Speech Patterns: An Interview with Richard Price – Dissent

After writing novels located primarily in the Bronx and New Jersey, New York-native Richard Price has written a new novel, Lush Life, that captures the vivacity of life and language in Manhattan’s Lower East Side. Dissent’s Jon Wiener (“The Weatherman Temptation,” spring 2007) interviewed him this month.

Jon Wiener: Lush Life involves several worlds that exist side by side on the Lower East Side today—tell us about them.

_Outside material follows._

[1.89, 9.221, 24.413], [0.609, 11.832, 24.444], [-4.744, 5.608, 24.434], [-6.177, 6.543, 26.829], [-7.459, 9.133, 26.829], [-8.741, 11.723, 26.829], [-0.544, 0.845, 26.829], [-1.826, 3.435, 26.829], [-3.108, 6.025, 26.829], [-4.39, 8.615, 26.829], [-5.672, 11.205, 26.829], [-6.954, 13.795, 26.829], [-0.04, 5.507, 26.829], [-1.322, 8.097, 26.829], [-2.604, 10.687, 26.829], [-3.886, 13.277, 26.829], [-5.168, 15.867, 26.829], [1.747, 7.579, 26.829], [0.465, 10.169, 26.829], [-0.817, 12.759, 26.829], [-5.841, 9.651, 29.196], [-7.123, 12.241, 29.196], [1.579, 6.025, 29.196], [-0.208, 3.953, 29.196], [-1.49, 6.543, 29.196], [-2.772, 9.133, 29.196], [-4.054, 11.723, 29.196], [-5.336, 14.313, 29.196], [-6.618, 16.903, 29.196], [0.297, 8.615, 29.196], [-0.985, 11.205, 29.196], [-2.267, 13.795, 29.196], [-7.628, 7.579, 29.196], [-8.91, 10.169, 29.196], [2.084, 10.687, 29.196], [-3.277, 4.471, 29.196], [-4.559, 7.061, 29.196]]}, "structure_relaxed_by_DFT": {"cell_angstrom": [[4.079, 8.806, 0.0], [-9.984, 8.806, 0.0], [0.0, 0.0, 34.696]], "elements": ["La", "La", "O", "O", "O", "O", "La", "La", "O", "O", "O", "O", "La", "La", "O", "O", "O", "O", "La", "La", "Si", "Si", "O", "O", "O", "O", "O", "O", "O", "O", "Si", "Si", "La", "La", "O", "O", "O", "O", "La", "La", "O", "O", "O", "O", "La", "La", "O", "O", "O", "O", "La", "La", "Si", "Si", "O", "O", "O", "O", "O", "O", "O", "O", "Si", "Si", "La", "La", "O", "O", "O", "O", "La", "La", "O", "O", "O", "O", "La", "La", "O", "O", "O", "O", "La", "La", "Si", "Si", "O", "O", "O", "O", "O", "O", "O", "O", "Si", "Si", "La", "La", "O", "O", "O", "O", "La", "La", "O", "O", "O", "O", "La", "La", "O", "O", "O", "O", "La", "La", "Si", "Si", "O", "O", "O", "O", "O", "O", "O", "O", "Si", "Si", "Au", "Au", "Au", "Au", "Au", "Au", "Au", "Au", "Au", "Au", "Au", "Au", "Au", "Au", "Au", "Au", "Au", "Au", "Au", "Au", "Au", "Au", "Au", "Au", "Au", "Au", "Au", "Au", "Au", "Au", "Au", "Au", "Au", "Au", "Au", "Au", "Au", "Au", "Au", "Au", "Au", "Au", "Au", "Au", "Au", "Au", "Au", "Au", "Au", "Au", "Au", "Au", "Au", "Au", "Au", "Au", "Au", "Au", "Au", "Au", "Au", "Au", "Au", "Au", "Au", "Au", "Au", "Au"], "positions_angstrom": [[0.23, 4.058, 5.5], [-2.722, 12.864, 5.5], [-7.432, 12.05, 5.532], [-0.401, 12.05, 5.532], [-4.623, 14.02, 5.526], [-1.67, 5.214, 5.526], [-7.63, 9.917, 5.811], [-0.599, 9.917, 5.811], [1.194, 8.275, 6.487], [-5.837, 8.275, 6.487], [-2.809, 10.434, 5.527], [0.144, 1.628, 5.527], [-4.027, 9.942, 7.429], [-1.074, 1.136, 7.429], [1.504, 5.578, 7.096], [-5.528, 5.578, 7.096], [-0.82, 3.433, 7.473], [-3.773, 12.239, 7.473], [-6.049, 13.335, 7.015], [-3.097, 4.529, 7.015], [1.456, 7.134, 7.601], [-5.576, 7.134, 7.601], [-6.233, 10.805, 7.805], [0.798, 10.805, 7.805], [-8.599, 9.812, 8.055], [-1.568, 9.812, 8.055], [2.86, 7.541, 8.376], [-4.171, 7.541, 8.376], [0.318, 7.122, 8.813], [-6.714, 7.122, 8.813], [-7.418, 10.615, 8.922], [-0.386, 10.615, 8.922], [0.106, 4.657, 9.191], [-2.847, 13.463, 9.191], [-5.11, 14.284, 9.228], [-2.157, 5.478, 9.228], [-7.8, 12.138, 9.354], [-0.769, 12.138, 9.354], [-1.948, 7.829, 9.542], [-4.9, 16.635, 9.542], [-3.668, 9.642, 10.131], [-0.716, 0.836, 10.131], [-7.111, 9.686, 10.206], [-0.08, 9.686, 10.206], [1.556, 7.848, 10.911], [-5.475, 7.848, 10.911], [-1.085, 3.371, 11.02], [-4.038, 12.177, 11.02], [1.389, 5.478, 11.103], [-5.642, 5.478, 11.103], [-6.362, 13.31, 10.999], [-3.41, 4.504, 10.999], [-3.855, 10.6, 11.424], [-0.902, 1.794, 11.424], [-6.228, 15.82, 11.508], [-3.276, 7.014, 11.508], [-0.803, 7.628, 11.762], [-7.834, 7.628, 11.762], [-5.111, 10.017, 12.289], [1.92, 10.017, 12.289], [0.327, 1.808, 12.521], [-2.626, 10.614, 12.521], [-2.058, 7.032, 12.609], [-5.01, 15.838, 12.609], [0.472, 4.355, 12.979], [-2.482, 13.154, 12.984], [-7.247, 12.219, 12.97], [-0.218, 12.218, 12.968], [-4.819, 14.284, 13.058], [-1.867, 5.474, 13.045], [-7.429, 9.819, 13.075], [-0.398, 9.815, 13.067], [1.107, 7.909, 13.878], [-5.951, 7.924, 13.934], [-2.346, 7.966, 13.884], [-5.291, 16.785, 13.878], [-3.901, 9.964, 14.715], [-0.939, 1.172, 14.703], [1.847, 5.496, 14.834], [-5.193, 5.492, 14.835], [-0.76, 3.548, 14.786], [-3.713, 12.346, 14.795], [-6.009, 13.002, 14.866], [-3.058, 4.199, 14.857], [1.488, 7.06, 15.187], [-5.552, 7.047, 15.222], [-6.114, 10.552, 15.412], [0.923, 10.536, 15.395], [-8.557, 10.042, 15.258], [-1.525, 10.024, 15.244], [2.668, 7.843, 16.033], [-4.368, 7.821, 16.068], [0.292, 6.908, 16.314], [-6.733, 6.874, 16.363], [-7.46, 10.522, 16.342], [-0.425, 10.506, 16.319], [0.287, 4.463, 16.916], [-2.678, 13.229, 16.939], [-5.109, 14.064, 16.826], [-2.15, 5.24, 16.824], [-7.516, 12.021, 16.953], [-0.488, 12.007, 16.919], [-1.962, 7.508, 16.264], [-4.9, 16.313, 16.237], [-3.364, 10.73, 17.094], [-0.399, 1.971, 17.112], [-7.568, 9.379, 17.536], [-0.521, 9.378, 17.526], [1.78, 7.944, 18.48], [-5.26, 7.848, 18.533], [-0.766, 3.762, 18.954], [-3.818, 12.494, 18.932], [2.003, 5.664, 18.391], [-5.018, 5.564, 18.413], [-6.214, 13.194, 18.756], [-3.232, 4.293, 18.732], [-3.626, 10.888, 18.687], [-0.638, 2.151, 18.706], [-5.625, 16.841, 18.431], [-2.602, 7.998, 18.48], [-0.265, 8.371, 19.797], [-7.377, 8.264, 19.765], [-4.908, 10.074, 19.203], [2.1, 10.227, 19.214], [-9.197, 10.403, 19.446], [-2.168, 10.416, 19.419], [-1.441, 9.035, 18.943], [-8.506, 9.016, 18.923], [-5.808, 9.928, 21.95], [-7.115, 12.458, 21.915], [1.64, 6.2, 21.888], [-0.319, 4.304, 21.938], [-1.638, 6.835, 21.973], [-2.881, 9.469, 22.083], [-4.125, 12.107, 21.992], [-5.431, 14.614, 21.865], [-6.674, 17.161, 21.967], [0.305, 8.794, 22.012], [-0.984, 11.445, 21.995], [-2.196, 14.024, 21.92], [-7.606, 7.797, 21.996], [-9.024, 10.506, 22.074], [2.016, 10.963, 21.929], [-3.329, 4.723, 21.9],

Richard Price: Right now it seems like the place belongs to young, white middle-class kids in their twenties. It’s become their Montparnasse. But there’s also a big housing project population. There are tenements that haven’t been caught up in the real estate rehabbing game, and they are filled with Hispanics and Chinese and old hippies. There are the orthodox Jews, who are in a world unto themselves down there. And there is this huge population of Fujianese immigrants, some of whom are undocumented. All these people are occupying the same sidewalks and not really aware of each others’ existence.

J.W.: What did you learn about the Fujianese immigrants?

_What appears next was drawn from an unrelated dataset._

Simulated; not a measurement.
{"molecule": "Mn(OAc)2", "what": "The cross section and rate for the ionisation of bis(acetato)manganese by electrons, with its polarisability, in the gas", "formula": "C4H6MnO4", "ligands": {"OAc": "acetato"}, "about": "Each species is calculated as one molecule in vacuum, in its lowest form found. Molecules are chosen to fill series, and some have never been made.", "series": ["The ions of M(OAc)2, in the gas", "The ions of MnX2, in the gas"], "method": {"structure": "The lowest form found of the neutral, a sextet, from starts that the learned potential OrbMol-v2 proposed. It was relaxed in ωB97X-D3(BJ), in PySCF.", "cross_section": "The binary-encounter-Bethe (BEB) model of Kim and Rudd (Phys. Rev. A 50, 3954), a formula with no fitted constant, on the binding and kinetic energies of Hartree–Fock orbitals from PySCF 2.15.1. Those are in def2-TZVP. The highest level is moved to ωB97M-V's vertical ionisation energy, and the others keep Hartree–Fock's, which are often too deep. The rates depend strongly on those levels, so they're rougher than the peak. It's the total over all the ions that a collision gives, but leaves out excitation followed by autoionisation. Atoms beyond Ne have that basis uncontracted, and SBKJC core potentials, after Huo and Kim (Chem. Phys. Lett. 319, 576). Ionisation from those cores is left out. With a transition metal, Hartree–Fock can settle in another electronic state than DFT's, which wasn't tested for here. Where a repeat of such a molecule found another state, the peak moved by up to 14%.", "dipole_and_polarisability": "ωB97M-V without its VV10 term, in PySCF, with all electrons in x2c-TZVPPall and diffuse functions. The polarisability is the electronic part alone, from the dipole in small static fields."}, "checks_against_measurements": ["On 1 measured peak cross section of a transition metal's compound, BEB is off by 0.30 Å² (2.0%), but that is too few to judge.", "The rates, and the cross sections away from the peak, aren't checked.", "On 16 measured polarisabilities (of hydrides, halides, three metallocenes and OsO4), ωB97M-V is off by a mean of 0.31 Å³ (3.6%), which passes the limit of 6% that was set beforehand, as do its trends. It had no case like this one, so this counts as unchecked."], "doubts": ["Some of these results are doubtful; see the notes after them."], "vertical_ionisation_energy_eV": {"ωB97M-V": 9.73, "PBE0-D3(BJ)": 9.38, "r²SCAN-D4": 8.83, "B2GP-PLYP-D3(BJ)": 9.93}, "Hartree–Fock_orbitals_[binding_eV,kinetic_eV,electrons]": [[12.1, 87.3, 2, "moved to the ionisation energy"], [12.4, 63.0, 3], [12.5, 60.0, 1], [12.9, 63.3, 4], [13.4, 56.2, 2], [14.8, 48.2, 2], [14.9, 36.2, 2], [15.4, 35.6, 4], [15.8, 142.2, 1], [16.3, 99.7, 2], [16.9, 167.4, 2], [17.3, 36.6, 2], [17.6, 48.8, 2], [18.2, 48.3, 1], [18.2, 54.7, 2], [18.3, 48.0, 2], [19.0, 88.8, 2], [19.0, 73.3, 1], [20.7, 59.5, 4], [27.5, 38.8, 4], [35.8, 77.0, 4], [39.1, 67.1, 4], [60.1, 91.6, 3], [74.7, 94.5, 3], [99.0, 50.1, 1], [111.2, 51.0, 1], [307.9, 436.0, 8], [559.1, 794.4, 8]], "BEB_cross_section_Å²": {"10 eV": 0.0176, "12 eV": 0.161, "15 eV": 0.928, "20 eV": 3.63, "30 eV": 8.78, "50 eV": 13.9, "70 eV": 15.7, "100 eV": 16.2, "200 eV": 14.0, "500 eV": 8.88, "1000 eV": 5.56}, "its_peak": {"eV": 95, "Å²": 16.2}, "BEB_rate_coefficient_for_Maxwellian_electrons_m³_per_s": {"kT = 2 eV": {"value": 1.6e-16, "with_the_methods'_highest_and_lowest_ionisation_energies": [1.5e-16, 2.1e-16]}, "kT = 3 eV": {"value": 1.6e-15, "with_the_methods'_highest_and_lowest_ionisation_energies": [1.6e-15, 1.9e-15]}, "kT = 5 eV": {"value": 1.3e-14, "with_the_methods'_highest_and_lowest_ionisation_energies": [1.3e-14, 1.4e-14]}, "kT = 10 eV": {"value": 8.5e-14, "with_the_methods'_highest_and_lowest_ionisation_energies": [8.5e-14, 8.8e-14]}}, "in_ωB97M-V": {"dipole_moment_D": 0.12, "mean_polarisability_Å³": 12.3}, "atoms_in_ωB97X-D3(BJ)_Å": "Mn 0.000 0.000 0.000; O 0.530 1.944 0.605; C -0.229 1.809 1.619; C -0.402 2.930 2.606; O -0.862 0.715 1.777; H -0.424 2.529 3.628; H -1.375 3.409 2.414; H 0.394 3.676 2.493; O 1.005 -1.740 -0.623; C 0.222 -1.804 -1.625; C 0.333 -2.931 -2.614; O -0.677 -0.913 -1.767; H 0.104 -2.570 -3.626; H 1.329 -3.388 -2.572; H -0.419 -3.692 -2.350", "notes_on_the_results": {"doubts": ["In the reference determinant of B2GP-PLYP-D3(BJ), Mn(OAc)2⁺ at the neutral's structure is a mixture of spins (⟨S²⟩ is 6.77, against 6.00 for a pure quintet), which makes B2GP-PLYP-D3(BJ) less sure."]}, "run_times": ["ωB97X-D3(BJ) relaxations of a neutral species, with its vibrations, and its single points in four functionals and with spin–orbit coupling, and its ions at that structure, its Hartree–Fock orbitals and its dipole in small fields, in PySCF (15 atoms): 1,467 s on 8 vCPUs (AMD EPYC)."]}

R.P.: They’ve got it really tough. Historically, the Lower East Side had the highest population density in the world circa 1900. Forget Calcutta. And that was mostly Eastern European Jews. But the Fujianese are living just like that, cheek and jowl, while in the next building are yuppies with a floor-thru that cost two million bucks. The burden that these guys have, that nobody before them had down there, is that they have to pay somebody to smuggle them into the country. So the minute they step off the boat they are $70,000 in the hole to the snakehead who got them over. On top of everything else, working seven days a week, they’ve got to pay off a mammoth debt.